Saturday, August 22, 2009

Weak and insipid theology putting Australians off faith: bishop

Religious belief is waning in the country thanks to the "weak and insipid and in more than a few instances uninspiring and unintelligible" Christianity most Australians encounter, said an Anglican theologian.

The former Australian Defence Force Anglican bishop, Director of St Mark's National Theological Centre and head of the School of Theology at Charles Sturt University, Professor Tom Frame, says churches must take some of the blame for the decline, ABC News reported.

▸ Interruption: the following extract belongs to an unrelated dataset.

formula	symmetry	functional	conduction-band effective mass [m_0]
Bi2NiHfO6	Fm-3m	ML-r2SCAN+U	0.45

"The Christianity that most Australians have encountered is weak and insipid and in more than a few instances uninspiring and unintelligible, and the majority have no idea of what the Christian religion is offering," he writes in his book Losing My Religion: Unbelief In Australia.

"To some degree some churches are caught in a time warp, they've got the social and cultural forms of the 1950s and 1960s and have been unable to embrace the 1990s and the new millennium, so they do seem to be locked in time and their message with it," he was quoted as saying by the ABC.

More contributing factors are internal bickering about minor points of doctrine that don't bear upon everyday life and publicly conducting internal debates, giving the impression that the churches themselves aren't sure of what they believe.

"Now I don't think that's true, but in conducting, if you like, household conversations in the full glare of the media spotlight, (they have) led some people to focus on the division rather than the unity; the separateness rather than the oneness of the message that's being proclaimed.

"And if they can't articulate a clear message then why should anyone bother listening?"